Couched in the outwardly simple tale of a girl taking her boyfriend home to meet her parents, Get Out is the filmic equivalent of Muhammad Ali’s ‘float like a butterfly; sting like a bee.’
Get Out opens with what seems like a random bit of racial violence as a black man is tased and dumped in the truck of a car on a quiet suburban street.
When we meet them, Chris (Daniel Kaluuya, The Fades, Sicario) is a bit nervous about meeting his girlfriend Rose Armitage’s (Allison Williams, Girls, Peter Pan Live!) parents, a nerve-wracking experience under regular circumstances but since he’s black and she’s white – and she hasn’t told them he’s black – there’s a bit more reason for him to be a bit on edge.
He isn’t so nervous that he hasn’t found a sitter for the couple’s dog – a guy named Rod (Lil Red Howery). Rod works for the TSA and is something of a conspiracy theory fan – but something more than merely comic relief.
Anyroad, when the couple arrive at the family home, her parents – Dean (Bradley Whitford) and Missy (Catherine Keener) – seem nice, though Dean is perhaps a bit overtly trying to get Chris to warm up to him (he insists he would have voted for Obama a third time had it been possible).

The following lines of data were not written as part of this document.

Estimates, from a fitted model

For the model, LiCu6S8 gets an ML-estimated lattice contribution to the thermal conductivity of 8.5 W/(m K).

Within ML-r²SCAN, Ir₃AgB (space group Pm-3m) is found to have an ε2^inter(3 eV) of 13.6. Mg₃Sc₂Be₃Rh₂O₁₂ (space group C2/c) was studied in ML-r²SCAN, where its estimated minimum direct energy gap equals 2.04 eV. SrYAl₂Zn₂In₂Sn₂ (space group I-4m2) was studied in ML-r²SCAN, where its characteristic Debye temperature Θ equals 251 K. Within ML-r²SCAN, NiInSn₂ (space group Cmcm) is found to have a 650 nm reflectance of 68.9 %. Within ML-r²SCAN, Nd4Lu4Si2C7 (space group R-3m) is found to have a mean atomic volume of 17.4 Å3/atom. Sc2Ga19Sb2 (space group P4/m) was studied in ML-r²SCAN, where its energy of cohesion equals 2.97 eV per atom. Within ML-r²SCAN, F₂Au₆Y (space group P4₂/mnm) is found to have an electronic density of states at the Fermi level N(EF) of 0.196 per eV per atom. Within ML-r2SCAN+U shifted to the HSE06 gap, NaCoPdO4 (space group Imma) is found to have a direct contribution to the absorption coefficient at 589 nm of 0.0 per μm. Within ML-r²SCAN, BaTa2O6 (space group P-31m) (at 300 K) is found to have a 50% quantile of the κL-weighted phonon frequency distribution of 53.5 1/cm. Within ML-r2SCAN shifted to the HSE06 gap, LaLuO₃ (space group R-3) is found to have a direct contribution to the absorption coefficient at 589 nm of 0.0 per μm. SrCu₆N₂ (space group P2/m) was studied in ML-r²SCAN, where its ε2^inter(1 eV) equals 10.2. Within ML-r2SCAN+rVV10, ZrAlP2S6 (space group R3) is found to have an estimated slope of the minimum direct gap vs. ln(V/V0) of 0.63 eV. Within ML-r²SCAN, Li₅Fe₃Zr₂S₁₀ (space group P1) is found to have a density of 3.21 g cm⁻³. Ba2NbPt4Sn3 (space group P-4m2) was studied in ML-r²SCAN, where its VLT (10 nm film) equals 31.0 %. Within ML-r²SCAN, La₂BiScO₆ (space group P2₁/c) (T = 300 K) is found to have a percentage contribution of four-phonon processes to the scattering of heat-carrying phonons of 12.1. SrSc2SnO6 (space group R3) was studied in ML-r²SCAN, where its largest phonon frequency in the Brillouin zone equals 683 1/cm. Y10Zr3B6Ru18Pt9 (space group P4/mbm) was studied in ML-r²SCAN, where its √⟨v_F²⟩ equals 3.62 ×10⁵ m/s. Within ML-r2SCAN+rVV10 with HSE06 band edges, In on Cd's site in CdZnTe2 (space group P-4m2) (remark: further charges may be stable) is found to have a (0/−) CTL below the CBM of 0.04 eV. Ti₅ZnCoPtRh₅W (space group C2) was studied in ML-r²SCAN, where its ρ0λ along the best axis equals 19.7 ×10⁻¹⁶ Ω m². Within ML-r²SCAN, FeRh₂Ga₃ (space group P4/mmm) is found to have a magnetization M of 0.001 μ_B/atom. Within ML-r²SCAN, Au₆SbO₁₂ (space group R-3) is found to have a vibrational free energy at 100 K of 60.5 meV/atom. NiPd6B (space group R-3) was studied in ML-r²SCAN, where its ε2^inter(0.75 eV) equals 62. Within ML-r²SCAN, CaLa₂GaO (space group P4/mmm) is found to have an electronic density of states at the Fermi level N(EF) of 0.463 per eV per atom. Within ML-r²SCAN, CaZrPt₂ (space group P4/mmm) is found to have a real relative permittivity (n² − k²) at 633 nm of -5.1. Within ML-r²SCAN, La₂Ni₃ZnP₄ (space group P-4m2) is found to have a 450 nm reflectance of 45.6 %. SnFeOSe (space group Pnma) was studied in ML-r²SCAN, where its spacing of the two lowest conduction bands in the spin channel of the CBM equals 0.02 eV. Within ML-r2SCAN shifted to the HSE06 gap, SrAg₂GeSeS₃ (space group P1) is found to have a birefringence Δn at 589 nm of 0.242. Th3Y2N3 (space group P2/m) was studied in ML-r²SCAN, where its Young's modulus equals 138 GPa. LiMg₂LaF₈ (space group I4/mmm) was studied in ML-r²SCAN, where its mean atomic volume equals 12.2 Å3/atom. NaGa₂Hf₂As₅ (space group P6₃mc) was studied in ML-r²SCAN, where its mean atomic volume equals 22.5 Å3/atom. Within ML-r²SCAN, Ca₆PtO₈ (space group Fm-3m) (T = 300 K) is found to have a coherences' conductivity κC as a percentage of total lattice thermal conductivity of 3.5. Zn₁₅Fe₂Te₁₂S₅ (space group R3m) was studied in ML-r2SCAN+rVV10 and r2SCAN, where its effective e33 along the optimum direction equals 0.05 C/m2.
ML-r2SCAN and r2SCAN+rVV10 predicts that Si2TeSe2 (Cc) has a static dielectric constant ε_0 of 6.6.
ML-r2SCAN gives RbLi2ErO3 (C2/c, No. 15) a static dielectric constant ε_0 of 12.5.
ML-r2SCAN predicts that ZrTa2O7 (Pnna) has a static dielectric constant ε_0 of 34.7.
ML-r2SCAN and r2SCAN+rVV10 gives CsPrS2 (R-3m) a static dielectric constant ε_0 of 12.4.
ML-HSE06 predicts that Na2UW2O10 (P-1, No. 2) has a static dielectric constant ε_0 of 13.2.
ML-r2SCAN and HSE06 predicts that Mg3H4O (Cmcm) has a static dielectric constant ε_0 of 7.4.
ML-r2SCAN gives Ga7AlSi8O28 (P1, No. 1) a static dielectric constant ε_0 of 7.3.
ML-r2SCAN gives LiYTlSbO6 (P-1, No. 2) a static dielectric constant ε_0 of 16.8.
ML-r2SCAN and r2SCAN+rVV10 gives GeSbF5 (P1) a static dielectric constant ε_0 of 12.1.
ML-r2SCAN gives Au3Ho13S24 (C2) a static dielectric constant ε_0 of 17.3.
ML-r2SCAN+rVV10 gives lithium zinc arsenide (P4/nmm, No. 129) a static dielectric constant ε_0 of 19.3.
ML-r2SCAN+rVV10 and PBEsol+U gives Cd4AlPTe4 (P21) a static dielectric constant ε_0 of 11.3.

# ML estimates

tetragonal Ni<sub>4</sub>Sc<sub>5</sub>Cu (P4/mmm) was studied in ML-r2SCAN, where its ω<sub>p</sub> equals 5.66 eV.
Within ML-r2SCAN, orthorhombic LuAl<sub>6</sub>Co<sub>4</sub>B<sub>16</sub> (Pmm2) is found to have an ω<sub>p</sub> of 2.74 eV.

Missy, gathering that Chris is a smoker, volunteers to cure him via hypnosis (she’s a psychiatrist), but he’d rather not go there.
Chris is a bit unsettled by the slightly odd behavior of the family’s groundskeeper, Walter (Marcus Henderson, Whiplash, Pete’s Dragon) and maid, Georgina (Betty Gabriel), too – though Rose seems blissfully unaware (she does apologize to Chris about her parents being a little too…).
Apparently, Chris and Rose have arrived on the weekend of an annual party and, before you know it, the house and yard are filled with people – all but one of whom have something obvious in common. The one being another black man who is also more than a bit off (he has no idea, for example, what a fist bump is…).
Dean and Missy’s friends all seem gregarious enough, but interspersed with their chatter there are comments about Chris’ physique – Rose’s brother, Jeremy (Caleb Landy Jones, X-Men: First Class, War on Everyone) suggests he’d be a ‘beast in a fight’ – and one man goes so far as to say that ‘Black is in fashion!’
To say anything more would be impossible without serious spoiler territory.
Get Out is well plotted and Peele directs with both sledgehammer force and incredible subtlety when required – the opening act of violence as an example of the former; the one real jump moment that is earned because it shouldn’t as an example of the latter.
The film looks good – Peele shows some lovely tableaux that encompass various areas at the party, and places the opening violence within a nearly motionless frame. He gets some extremely lovely shots of the land surround Dean and Missy’s home – putting the tension and ensuing Big Finish in sharp relief.
If he goes a little bit over-the-top in the film’s climax, it’s because all the creepiness we’ve experienced requires a payoff that’s so big and twisted that, in its key moments, all the perceived White liberal racism becomes actions rather than carefully modulated conversations.
To this end, there’s a good reason that he also cleverly sets up the finale with an encounter on the road to the Armitage home. (Yes, he even plays to the horror trope that when it seems like it’s over, it’s not over – and, like the rest of the film, he does it incredibly well.)
Get Out is smart, witty, original and – no surprise given Peele’s last gig – funny on a number of levels. It is the rare horror film that wouldn’t merely benefit from a second viewing, it practically screams for one.